According to the chairman of the Federal Inland Revenue Service (FIRS), Muhammad Nami. it is expected that if the citizens are committed to paying taxes, the government should be committed to using the taxes for the common good of all citizens.

Nami, who spoke at the launch of the Public Finance Database by the Nigeria Governors’ Forum (NGF) in Abuja, noted that when governments deploy tax revenues for the common good of the citizens, there is a concomitant increase in tax compliance by citizens who see the direct benefit of the taxes they pay.

He said taxpayers need to see what has been done with their money to be encouraged to continue to pay their obligations under the Social Contract they have with the government.

A statement issued by the special adviser to the chairman of the FIRS of media and communication, Johannes Oluwatobi Wojuola quoted Nami as saying that those in political leadership in the country had a duty to promote a tax-paying culture by relating projects and infrastructural developments executed by them to taxes paid by taxpayers.

“The low level of tax compliance in developing countries can be attributed to the failure of the social contract between the taxpayers and the government. It is expected that if the citizens are committed to paying taxes, the government should be committed to using the taxes for the common good of all citizens.

“Taxpayers need to see what has been done with their money to be encouraged to continue to pay their obligations under the Social Contract they have with the government.

“As tax administrators as there is a nexus between the effective utilization of tax revenue and tax compliance,” he stated.

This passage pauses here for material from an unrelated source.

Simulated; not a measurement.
{"formula": "Y3Ni2Ir7", "space_group": "R-3m", "property": "relaxed structure and formation energy", "method": {"name": "r²SCAN", "program": "our DFT code", "known_error": "On alloys and other crystals with few anions or none in our tests, it missed measured formation enthalpies by 0.05 eV per atom and volumes by 1.5% on average. Its competing phases and elements may have used any of our builds. Put on one zero, their energies agreed within 0.13 meV per atom in nine of ten, but about one magnetic run in fifty ended in another state."}, "notes": ["A learned potential took the relaxation's first steps, and DFT finished it. No distortion of lower symmetry was looked for, except any that an order of spins or orbitals brings, so the crystal may be unstable against one.", "The values with spin–orbit coupling rest on a further run, with no atom moved. All the others leave it out. In our tests on six compounds, our DFT code and VASP differed by 0.01 eV per atom on average in the coupling's effect on the formation energy.", "The hull is built from a list of measured and predicted phases of these elements, in the same method. Most of those were relaxed by a learned potential and then loosely by DFT, which in a few left the potential's cell as it was.", "In our tests the cohesive energies of 22 transition metals missed by 0.4 eV per atom on average, and a compound carries its elements' errors in proportion.", "The states at the Fermi level are averaged over about 0.1 eV.", "A label such as Y1 counts that element's sites, in the structure's order.", "The formation energy is relative to hcp Y (ferromagnetic in r²SCAN, unlike the real metal; the moments lower that metal by about 40 meV per Y atom), ferromagnetic fcc Ni and fcc Ir.", "Our list of phases has no other structure of this formula, so none was compared."], "structure": {"cell": {"a": 5.253, "c": 25.214}, "sites": [["Y", "3a", 0, 0, 0], ["Y", "6c", 0, 0, 0.14], ["Ni", "6c", 0, 0, 0.3334], ["Ir", "3b", 0, 0, 0.5], ["Ir", "18h", 0.1657, 0.8343, 0.2539]], "relaxed_in": "r²SCAN", "before_relaxation": {"source": "a calculated one from the Alexandria database", "space_group": "R-3m", "cell": {"a": 5.294, "c": 25.42}, "sites": [["Y", "3a", 0, 0, 0], ["Y", "6c", 0, 0, 0.1402], ["Ni", "6c", 0, 0, 0.3334], ["Ir", "3b", 0, 0, 0.5], ["Ir", "18h", 0.1657, 0.8343, 0.2534]]}}, "values": {"formation_energy_eV_per_atom": -0.674, "energy_above_hull_meV_per_atom": 0, "cohesive_energy_eV_per_atom": 6.64, "band_gap_eV": 0.0, "states_at_fermi_level_per_eV_per_atom": 0.84, "unenhanced_sommerfeld_coefficient_mJ_per_K2_per_mol_of_atoms": 1.99, "density_g_per_cm3": 14.3, "volume_Å3_per_atom": 16.74, "magnetic_order": "none", "formation_energy_with_spin_orbit_eV_per_atom": -0.685, "band_gap_with_spin_orbit_eV": 0.0, "states_at_fermi_level_with_spin_orbit_per_eV_per_atom": 0.86, "dimensions_of_bonding": 3, "is_polar": false, "nearest_neighbours_Å": {"Ni–Ir": 2.51, "Ir–Ir": 2.61, "Y–Ni": 3.03, "Y–Ir": 3.04}, "neighbours": {"Y1": "6 Ni at 3.03 Å, 12 Ir at 3.30 Å and 2 Y at 3.53 Å", "Y2": "12 Ir (6 at 3.04, 3 at 3.11 and 3 at 3.24 Å) and 4 Y (3 at 3.32 and 1 at 3.53 Å)", "Ni": "6 Ir (3 at 2.51 and 3 at 2.52 Å), 3 Y at 3.03 Å and 3 Ni at 3.03 Å", "Ir1": "6 Ir at 2.68 Å and 6 Y at 3.11 Å [icosahedron]", "Ir2": "2 Ni at 2.51 and 2.52 Å, 5 Ir (2 at 2.61, 2 at 2.64 and 1 at 2.68 Å) and 5 Y (2 at 3.04, 1 at 3.24 and 2 at 3.30 Å) [icosahedron]"}, "lowest_mixture_of_other_formulas": [{"formula": "Y2Ni2Ir5", "space_group": "R-3m", "share_of_atoms": 0.75, "formation_energy_eV_per_atom": -0.6, "structure_is_by_analogy": true}, {"formula": "YIr2", "space_group": "Fd-3m", "share_of_atoms": 0.25, "formation_energy_eV_per_atom": -0.872, "structure_is_from": "the Materials Project"}], "energy_above_that_mixture_meV_per_atom": -6}, "notes_on_the_results": {"notes": ["The relaxed crystal is itself among the listed phases, one from Alexandria.", "No lower state came from starting with parallel or opposed spins."]}, "run_times": {"relaxation_and_ground_state": ["The learned potential PET-OMat, first guess at the structure, which DFT may not use (12 atoms): 8 s on 4 vCPUs (AMD EPYC).", "Our DFT code, r²SCAN single point, 16 runs (12 atoms): from 9 s (200 k-points, light settings) to 33 s (196 k-points, spin-polarised, light settings) on 4 vCPUs (AMD EPYC), summing to 5.6 min.", "Our DFT code, r²SCAN single point, 4 runs (spin-polarised, light settings): from 17 s (24 atoms, 98 k-points) to 25 s (24 atoms, 100 k-points) on 16 vCPUs (AMD EPYC), summing to 84 s.", "Our DFT code, r²SCAN relaxation (12 atoms, 196 k-points, 4 steps): 9 s on 16 vCPUs (AMD EPYC).", "Our DFT code, r²SCAN single point with band energies (12 atoms, 256 k-points, bands at 150 k-points): 14 s on 16 vCPUs (AMD EPYC).", "Our DFT code, r²SCAN single point with density of states (12 atoms, 108 k-points, 864-point k-mesh for the density of states): 10 s on 16 vCPUs (AMD EPYC).", "Our DFT code, r²SCAN+SOC single point with density of states (12 atoms, 108 k-points, 864-point k-mesh for the density of states): 25 s on 16 vCPUs (AMD EPYC).", "Together these used 61 vCPU-minutes."]}}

The FIRS boss further argued that projects funded by taxpayers’ money should be reported as such and not personalized so that citizens would begin to relate these projects as the proceeds of their taxes.

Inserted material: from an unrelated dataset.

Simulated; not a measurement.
{"formula": "Tl2MnGaO6", "space_group": "P1", "property": "refractive index and optical absorption", "method": {"name": "r²SCAN by independent particles, moved to HSE06's gap, without excitons, local fields, phonons or spin–orbit coupling", "program": "dft", "known_error": "Our tests don't cover a spectrum that fails its checks."}, "notes": ["Optical spectrum by independent particles, in the DFT code with r²SCAN, without excitons, local fields, phonons or spin–orbit coupling. Every transition is moved up by 1.16 eV, which makes the least direct gap 1.25 eV, as in HSE06. That is also its band gap.", "HSE06 can hold up moments and open a false gap in a compound that is really a metal, as many with one d electron or a mixed valence are.", "The remaining notes are on the crystal's structure and ground state.", "r²SCAN can choose the wrong magnetic order, or give one to a crystal that really has none."], "caution": "Some of these results are doubtful; see the notes after them.", "values": {"refractive_index_at_589_nm": null, "onset_of_direct_absorption_at_1_per_μm_eV": null}, "structure": {"cell": {"a": 5.303, "b": 5.408, "c": 5.429, "alpha": 61.45, "beta": 89.96, "gamma": 61.94}, "sites": [["Tl", "1a", 0, 0, 0], ["Tl", "1a", 0.4863, 0.0083, 0.4965], ["Mn", "1a", 0.2609, 0.4733, 0.8061], ["Ga", "1a", 0.7596, 0.4702, 0.3046], ["O", "1a", 0.039, 0.34, 0.0819], ["O", "1a", 0.1236, 0.3382, 0.5933], ["O", "1a", 0.4094, 0.5588, 0.0663], ["O", "1a", 0.5097, 0.5646, 0.5725], ["O", "1a", 0.6406, 0.9304, 0.1038], ["O", "1a", 0.8892, 0.9979, 0.5725]], "relaxed_in": "r²SCAN", "starting_structure": "a calculated one from the Alexandria database"}, "ground_state": {"method": "r²SCAN", "program": "dft", "energy_above_hull_meV_per_atom": 98, "magnetic_order": "antiferromagnetic", "kind_of_order_is_decided_in_this_method": false}, "notes_on_the_results": {"notes": ["The unshifted direct gap is under 0.15 eV. The dipoles grow as one over that gap, and a shift doesn't shrink them, so the absorption near the edge can be far too high. So none of the figures in these notes is given as a value.", "The transition across r²SCAN's least direct gap is weak: its Kane energy 2|p|²/m is 0.35 eV, as a mean over polarisations. No transition at that point up to 3.0 eV higher has a mean Kane energy of 1 eV. But absorption is strong just above that gap, from transitions at other k-points, so this one doesn't describe the edge, which is given no Kane energy.", "Averaged over polarisations, absorption reaches 1 per μm (10⁴ cm⁻¹) at 1.25 eV, which is at the band gap of 1.25 eV, and 10 per μm at 1.26 eV. At 589 nm (2.10 eV) it is 3.0 per μm.", "Up to 8 eV, the mean ε₂, smoothed by 0.1 eV, has peaks of 8.6 at 1.4 eV, 1.7 at 2.7 eV and 5.8 at 4.8 eV.", "With the ions held, the mean permittivity is 7.16 in the static limit, for a long-wave index of 2.68 and a birefringence of 0.359. At 589 nm the mean refractive index is 2.34 (2.06 at 63° from a, 2.39 at 9° from c and 2.57 at 28° from a), with a birefringence of 0.507. That photon's energy lies above the direct gap, so the index there is the real part of a complex one, and can change fast with the wavelength. The mean index rises by 0.4479 from 656 to 486 nm, for an Abbe number of 3.0, which doesn't count, since the crystal absorbs at or near those wavelengths.", "Sunlight (AM1.5G) offers 37.5 mA/cm² above the band gap of 1.25 eV, of which a film 500 nm thick on a mirror, with no reflection at its front, absorbs 36.9. With only the radiative loss of a perfect absorber with that gap, the film's efficiency would be 32.5%.", "The shift exceeds the gap that it corrects, so the strength of the absorption near the edge is uncertain. In a magnet one shift for all transitions is crude, and those within an ion's own shell, which colour many such crystals, are missing. With Tl, spin–orbit coupling could lower the edge by anything from almost nothing to about 1.2 eV, and no value from this spectrum is corrected for that. If p, d or f levels of Tl form a band edge, spin–orbit coupling mixes them, which can brighten a weak or forbidden transition, though not one that parity forbids.", "The remaining notes are on the crystal's structure and ground state.", "The magnetic order is undecided, since the lowest states are too close to rank with confidence.", "Without a U, the gap in r²SCAN of a compound with moments on an open d shell can be several times too narrow."]}, "run_times": {"this_property": ["HSE06 single point with band energies (20 atoms, 32 k-points, bands at 3 k-points, spin-polarised): 73 s on 16 vCPUs (Intel Xeon).", "r²SCAN single point with independent-particle optics (20 atoms, 450 k-points, 154 bands, k·p interpolation between the k-points, spin-polarised): 6.2 min on 16 vCPUs (Intel Xeon).", "r²SCAN single point with independent-particle optics (20 atoms, 450 k-points, 1 k-point for the optics, 33 empty bands, spin-polarised): 6.8 min on 16 vCPUs (Intel Xeon).", "Together these used 3.8 vCPU-hours."]}}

“Those in political leadership should promote the tax-paying culture by relating projects and infrastructural developments executed by them to tax.

“The government at all levels are doing a lot with taxpayers’ money but citizens do not easily appreciate these facts because of the way and manner the projects are reported.

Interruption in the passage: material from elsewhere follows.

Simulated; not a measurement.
{"formula": "Bi2SeCl2", "space_group": "C2/m", "property": "relaxed structure and formation energy", "method": {"name": "r²SCAN+rVV10", "program": "dft"}, "notes": ["A learned potential took the relaxation's first steps, and DFT finished it. No distortion of lower symmetry was looked for, except any that an order of spins or orbitals brings, so the crystal may be unstable against one.", "The values with spin–orbit coupling rest on a further run, with no atom moved. All the others leave it out. In our tests on four compounds of Pb, formation energies lay 0.12 eV per atom below measured enthalpies on average without the coupling, and 0.03 below with it. The states at the Fermi level that it has with the coupling are averaged over about 0.1 eV.", "The hull is built from a list of measured and predicted phases of these elements, in the same method. Most of those were relaxed by a learned potential and then loosely by DFT, which in a few left the potential's cell as it was.", "Without spin–orbit coupling, which lowers free atoms of Tl, Pb, Bi and Po, the cohesive energy is too high.", "A label such as Bi1 counts that element's sites, in the structure's order.", "The formation energy is relative to rhombohedral Bi, trigonal Se and Cl₂ molecules.", "Our list of phases has no other structure of this formula, so none was compared.", "Without spin–orbit coupling, the gap in r²SCAN+rVV10 of a compound of Pb, Bi or Po can be far wider than the real one, as it is in PbTe and Bi₂Te₃.", "With spin–orbit coupling a gap in r²SCAN+rVV10 is usually too narrow, so it needn't be nearer the real one than the gap without."], "structure": {"cell": {"a": 17.085, "b": 4.255, "c": 8.63, "beta": 104.65}, "sites": [["Bi", "4i", 0.1264, 0, 0.4564], ["Bi", "4i", 0.3165, 0, 0.0555], ["Se", "4i", 0.2822, 0, 0.3553], ["Cl", "4i", 0.0499, 0, 0.6982], ["Cl", "4i", 0.3958, 0, 0.7817]], "relaxed_in": "r²SCAN+rVV10", "before_relaxation": {"source": "a calculated one from the Alexandria database", "space_group": "C2/m", "cell": {"a": 17.369, "b": 4.346, "c": 8.707, "beta": 103.69}, "sites": [["Bi", "4i", 0.1269, 0, 0.4588], ["Bi", "4i", 0.3155, 0, 0.0547], ["Se", "4i", 0.2837, 0, 0.3584], ["Cl", "4i", 0.0492, 0, 0.6977], ["Cl", "4i", 0.3905, 0, 0.776]]}}, "values": {"formation_energy_eV_per_atom": -0.773, "energy_above_hull_meV_per_atom": 47, "cohesive_energy_eV_per_atom": 2.86, "band_gap_eV": 0.88, "gap_is_direct": false, "least_direct_gap_eV": 0.98, "density_g_per_cm3": 6.21, "volume_Å3_per_atom": 30.35, "magnetic_order": "none", "formation_energy_with_spin_orbit_eV_per_atom": -0.697, "band_gap_with_spin_orbit_eV": 0.0, "states_at_fermi_level_with_spin_orbit_per_eV_per_atom": 0.02, "dimensions_of_bonding": 3, "is_polar": false, "nearest_neighbours_Å": {"Bi–Cl": 2.73, "Bi–Se": 2.79}, "neighbours": {"Bi1": "4 Cl (1 at 2.73, 2 at 2.91 and 1 at 2.97 Å) and 3 Se (2 at 2.88 and 1 at 3.00 Å)", "Bi2": "1 Se at 2.79 Å, 1 Cl at 3.01 Å and 2 Bi at 3.08 Å [2 more Cl at 3.43 Å]", "Se": "4 Bi (1 at 2.79, 2 at 2.88 and 1 at 3.00 Å)", "Cl1": "2 Bi at 2.73 and 2.97 Å (106° apart)", "Cl2": "3 Bi (2 at 2.91 and 1 at 3.01 Å)"}, "lowest_mixture_of_other_formulas": [{"formula": "BiSeCl", "space_group": "Pnma", "share_of_atoms": 0.6, "formation_energy_eV_per_atom": -0.82, "structure_is_from": "the Materials Project"}, {"formula": "BiCl3", "space_group": "Cmc2_1", "share_of_atoms": 0.267, "formation_energy_eV_per_atom": -1.23, "structure_is_from": "our own calculations"}, {"formula": "Bi", "share_of_atoms": 0.133}], "energy_above_that_mixture_meV_per_atom": 47}, "notes_on_the_results": {"notes": ["Through its 3 Se and 4 Cl, Bi1 shares edges with 5 Bi, and corners with 5 Bi. Through its 1 Se and 1 Cl, Bi2 shares corners with 5 Bi (Bi–Se/Cl–Bi 108 to 133°).", "No moments survive from a start with parallel spins.", "The band gap is indirect, from the zone-boundary point k = (0, 0, 0.5) to a point near k = (0.5, 0, −0.33). At their nearest, the two edges' k-points lie 0.25 Å⁻¹ apart. The least direct gap lies at the zone-boundary point k = (0, 0, 0.5). Here k is in the reciprocal axes of the conventional cell.", "With spin–orbit coupling any gap is at most 0.05 eV."], "on_the_method": {"known_error": "On compounds with a large volume per atom in our tests, it missed measured formation enthalpies by 0.06 eV per atom and volumes by 1.7% on average. Its competing phases and elements may have used any of our builds. Put on one zero, their energies agreed within 0.13 meV per atom in nine of ten, but about one magnetic run in fifty ended in another state."}}, "run_times": {"relaxation_and_ground_state": ["The learned potential PET-MAD, first guess at the structure, which DFT may not use (10 atoms): 16 s on 4 vCPUs (AMD EPYC).", "r²SCAN+rVV10 single point, 2 runs (10 atoms): 11 s (24 k-points) and 21 s (36 k-points, spin-polarised) on 4 vCPUs (Intel Xeon).", "r²SCAN+rVV10 relaxation, 2 runs (10 atoms): 15 s (135 k-points, 2 steps) and 32 s (80 k-points, 9 steps) on 16 vCPUs (Intel Xeon).", "r²SCAN+rVV10 single point with band energies (10 atoms, 36 k-points, bands at 66 k-points): 15 s on 16 vCPUs (Intel Xeon).", "r²SCAN+rVV10 single point with band energies (10 atoms, 36 k-points, bands at 25 k-points): 23 s on 4 vCPUs (Intel Xeon).", "r²SCAN+rVV10+SOC single point with band energies (10 atoms, 24 k-points, bands at 11 k-points): 11 s on 16 vCPUs (Intel Xeon).", "r²SCAN+rVV10+SOC single point with density of states (10 atoms, 80 k-points, 640-point k-mesh for the density of states): 4.2 min on 16 vCPUs (Intel Xeon).", "Together these used 91 vCPU-minutes."]}}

“There is the need to de-emphasize and de-personalize projects so that the citizens will begin to relate all the ongoing laudable projects in the states to tax revenue. This singular act to a great extent will increase the tax morale and enhance compliance.”

Muhammad Nami, an advocate for a harmonized tax system as a cure for tax revenue leakages used the platform to call for the country to make a bold paradigm shift by harmonizing the country’s tax system to optimize tax revenue collection.

“Recently, there has been a clamor for a holistic review of our tax system. Its proponents, including myself, argue that if Nigeria must achieve its tax revenue potential as the fulcrum of economic development, a harmonization of our tax system must be undertaken.

“Tax harmonization for enhanced revenue generation, which was the theme of the 2nd National Tax Dialogue was carefully chosen to reiterate the need for us as a nation to rethink the current tax system being operated.

“There was a consensus at the dialogue that Nigeria needs a transition to a unified tax administration as practiced globally by most of the efficient and effective tax jurisdictions that have achieved optimum tax revenue collection.

“Certainly, there is no gainsaying that if Nigeria must be less dependent on external borrowing and buffer from the volatility and dwindling oil revenue, there should be a paradigm shift. Beyond politics and sentiment, the country should be willing to make those bold and hard but beneficial tax reforms and there is no better time than now if we must avert the looming debt crisis. The gains from a harmonized tax system far outweigh the fears expressed in some quarters, if dispassionately analysed.”